RADIO REVIEW/Harry Browne: The rumour that Gay Byrne was coming back to RTÉ to do a weekly light-music show was still buzzing in my ears when suddenly last weekend there was the honey-voiced man himself on the radio
There was no time to fortify my stomach for 50 minutes of Gaybo's favoured tunes. I had a stack of Bruce Springsteen CDs waiting to blast the house in advance of that night's gig - could any column be worth that sort of Saturday sacrifice? I'd catch the cleverly titled Gaybo (RTÉ Radio 1, Saturday) later, on the Internet archive.
It seems I wasn't the only one caught on the hop. The good folks who run Radio 1's ever more efficient website didn't seem to know anything about Gaybo: to find the programme archived I had to follow links through the Brendan Balfe show it replaced.

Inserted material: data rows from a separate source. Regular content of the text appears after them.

Simulation summary

ωB97M-V//ωB97X-D3(BJ) run on gas-phase dissociation GaMe(NH3)⁺ → Ga(NH3)⁺ + CH3 (remark: not checked against measurements) finished: dissociation energy at 0 K = 0.89 eV
ωB97M-V//ωB97X-D3(BJ) run on the gas-phase dissociation BMe2(SMe)⁺ → BMe(SMe)⁺ + CH3 (remark: not checked against measurements) finished: dissociation energy at 0 K = 1.67 eV
ωB97M-V//ωB97X-D3(BJ) run on gas-phase dissociation TiCp2Cl2⁺ → TiCpCl2 + Cp⁺ (remark: not checked against measurements) finished: dissociation energy at 0 K = 2.23 eV
ωB97M-V//ωB97X-D3(BJ) run on the gas-phase dissociation WO2(OEt)2⁺ → WO(OEt)2 + O⁺ (remark: not checked against measurements) finished: dissociation energy at 0 K = 10.69 eV
ωB97M-V//ωB97X-D3(BJ) run on gas-phase dissociation WF5(NEt2)⁻ → WF5⁻ + NEt2 (remark: not checked against measurements) finished: dissociation energy at 0 K = 3.30 eV
ωB97M-V//ωB97X-D3(BJ) run on gas-phase fragmentation of precursor ion Ta(SH)4⁺ to product ion Ta(SH)3⁺ and neutral SH (remark: not checked against measurements) finished: dissociation energy at 0 K = 3.86 eV
ωB97M-V//ωB97X-D3(BJ) run on gas-phase dissociation MoCl(NCMe)⁺ → Mo(NCMe)⁺ (rearranged) + Cl, NCMe: acetonitrile (remark: not checked against measurements) finished: dissociation energy at 0 K = 3.32 eV
ωB97M-V//ωB97X-D3(BJ) run on gas-phase dissociation MgCpBr⁻ → MgBr + Cp⁻ (remark: not checked against measurements) finished: dissociation energy at 0 K = 2.12 eV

This was still the case on Thursday, five days after the inaugural Gaybo broadcast. Still, if you looked carefully, there was Gaybo, digitally encoded, albeit in Balfean disguise, and with his erstwhile glory in tatters.
Why on earth have we - and he - been afflicted with this programme? On the evidence of this show, RTÉ should learn to let go, and so should Byrne. There was precious little here to attract an audience to however many megahertz. The small consolation that at least Radio 1 is continuing to look after an older "demographic" stops being so consoling when you realise this is among the patronising best it thinks it can do for the over-50s.
The show started almost promisingly, with Byrne moaning and rambling in mock bad temper about the degeneration of standards reflected in his show's title: "I'll give them Gaybo . . ."
The first song he played was a clever enough pick too: Dionne Warwick's What Goes Around.
The music slipped south from there, with consistently flaccid tracks from great American artists of yore: Durante, Hope and Crosby, Sinatra, Presley, and so on.
But the few minutes of talk between tunes was worse, far worse. Someone appears to have forgotten that on weekday morning radio Byrne had a team of clever boys and girls busily scripting his witty wee takes on last night's football and what's in the Daily Express. Perhaps producer Balfe is offering some assistance here - such as unearthing the strange Eamonn Andrews chat about Presley from the vague "late Fifties/early Sixties" - but really weekend radio is always far more DIY. Byrne offered a succession of stingless tales that were all-too-credibly his own, about getting lost in a Spanish parking garage or interviewing Bob Hope on the Late Late.
Many of the stories centred on Byrne's own history, talent and/or celebrity. One that didn't was nonetheless revealing about his sense of stardom: en route to playing a dreadful live version by Paul McCartney of Here, There and Everywhere, Byrne repeated a profoundly unfunny story McCartney told on stage last week about a Japanese hotel masseuse who annoyed him by warbling Yesterday as she worked her way down his arm.
Personally, non-star that I am, I reckoned McCartney was (a) getting in a dig at a Japanese woman without naming the enemy who fits that description, and (b) complaining about the way people insist on inserting their own enthusiastic personalities into what should be anonymous service transactions. Byrne, who has presumably been there and done that, clearly sympathised and found Paul's lament hilarious.
But sure, all is not lost - not so long as Radio 1 is also prepared to give a prime-time summer slot to works of gen-u-ine radio such as Mícheál Holmes's series of documentaries about work, Just the Job (RTÉ Radio 1, Tuesday).
With its easy pace and warm feel for ordinary people, this probably targets an older audience too, but its sense of the texture of real life is a far cry from Byrne's soliloquies.
This week's "just the jobber" was Patsy O'Hagan, who runs a mobile grocery in Ardboe, Co Tyrone. There were lovely little aural details, such as the sound of paper being crushed as Patsy "filed" an invoice.
But this piece thrived especially on the dialogue, the softly savage slagging as O'Hagan went about his day's business with suppliers and customers. Is there any sound more distinctly Irish?
Older voices - more serious, Kerry-accented - also populated Colm Keane's bank holiday documentary, The Hungry Thirties (RTÉ Radio 1, Monday). Poverty in the 1930s may not seem so distinctly Irish, what with the Depression happening everywhere else as well.
Anyway, here the "Hungry Thirties" was the bit that came between the hungry 1920s and the hungry 1940s, right?
This simple, fascinating programme underlined the severe and specific consequences of that decade's "economic war", when certain commodities disappeared from Co Kerry, along with most of the money and, eventually, many of the people.